Let's begin by creating a list, nano people.txt. Let's just put a list of people's names in here, Lynda, Bob, Susan, Larry, and Anne. I'm going to hit Return. I want to show you something that nano does here. If I hit the down arrow you'll see it actually gives me one extra line. So there is an automatic sort of implied extra line there. I'm going to remove that, okay. So just make sure that we have only one line return after Anne then I'll hit Ctrl+X. Yes save the changes to people.txt.
So let's take a look, people.txt, and there is the list of people. Now let's say we want to add Claire to the end of this list. Well we can do echo "Claire" and if we do it this way, we know what it will do. it'll completely erase our old list. What we want instead is to append it to the end of the list. It's very easy. We just use two of those greater than signs. Append it to the end of the list instead of getting rid of it. So now it echoes that line there. If we now say cat people.txt, now we see Claire at the end of the list.

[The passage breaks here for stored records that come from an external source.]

According to DFT-PBEsol, In4NAs2Bi (space group R3m) has a bulk elastic modulus of 54 GPa.
According to DFT-PBEsol, CsNa2BiF6 (space group R3) has a bulk elastic modulus of 28 GPa.
According to DFT-PBEsol, Ta6Cu3Ag (space group Amm2) has a bulk elastic modulus of 194 GPa.
According to PET-OMat-S (machine-learned potential), trigonal Mg<sub>5</sub>Hg<sub>3</sub>S<sub>8</sub> (space group P3m1, no. 156) has a bulk elastic modulus of 53 GPa.
According to PET-OMAD-S (machine-learned potential), cubic TiIrRhCu (space group F-43m, no. 216) has a bulk elastic modulus of 223 GPa.
At the DFT-PBEsol level, Al2HfN (space group Immm) shows a bulk elastic modulus of 137 GPa.
According to MACE-MPA-0 (machine-learned potential), tetragonal TaCoIr<sub>2</sub> (space group I-4m2, no. 119) has a bulk elastic modulus of 276 GPa.
According to MACE-MPA-0 (machine-learned potential), orthorhombic AlNb<sub>2</sub>Mo<sub>3</sub> (space group Cmmm, no. 65) has a bulk elastic modulus of 209 GPa.
According to DFT (LDA), orthorhombic Ge<sub>2</sub>As<sub>2</sub>O (space group Cmc2<sub>1</sub>, no. 36) has a bulk elastic modulus of 33 GPa.
According to DFT-PBEsol, trigonal Hf<sub>3</sub>NbGa<sub>2</sub>N<sub>2</sub> (space group P3m1, no. 156) has a bulk elastic modulus of 175 GPa.
At the MACE-MPA-0+D3(BJ) (machine-learned potential) level, triclinic AlClIBr (space group P1, no. 1) shows a bulk elastic modulus of 18 GPa.
According to DFT-PBEsol, Ga3AsS2 (space group Immm) has a bulk elastic modulus of 80 GPa.
According to DFT-PBEsol, tetragonal HfAu<sub>3</sub> (space group I4/mmm, no. 139) has a bulk elastic modulus of 177 GPa.
At the DFT (LDA) level, Ca2Cu2AsSb (space group P-6m2) shows a bulk elastic modulus of 68 GPa.
According to PET-OMAD-S (machine-learned potential), rhombohedral InGa<sub>4</sub>As<sub>4</sub>Sb (space group R3m, no. 160) has a bulk elastic modulus of 56 GPa.
According to hybrid DFT (HSE06), orthorhombic WPt (space group Amm2, no. 38) has a bulk elastic modulus of 324 GPa.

I want to add John to the list, same thing, John, and add it to people.txt. Now John is added to the list. That's it, that's all there is to it. Let's just try another example. We were working with a new file.txt and we were concatenating it before with newer_file and putting in a joined. I'm just going to put new file in there, so that replaces whatever was there. Now let's do it again, but this time let's do newer file and append it. Notice the difference between those two. I'm taking a different file and I'm appending it to the end what was there.
That's the same thing as if I concatenated those together. And then just let's go ahead and do new_file in there one more time, okay. So you can probably guess what we'd expect to be in there. If we take a look at that file, we have new_file then newer_file, then new_file, okay. So it's really all there is to it. It's pretty easy as far as the concept goes. The hard part is just making sure that you have the discipline to remember to use the greater than sign, just one of them, when you want to completely replace the content and two of them when you want to append it.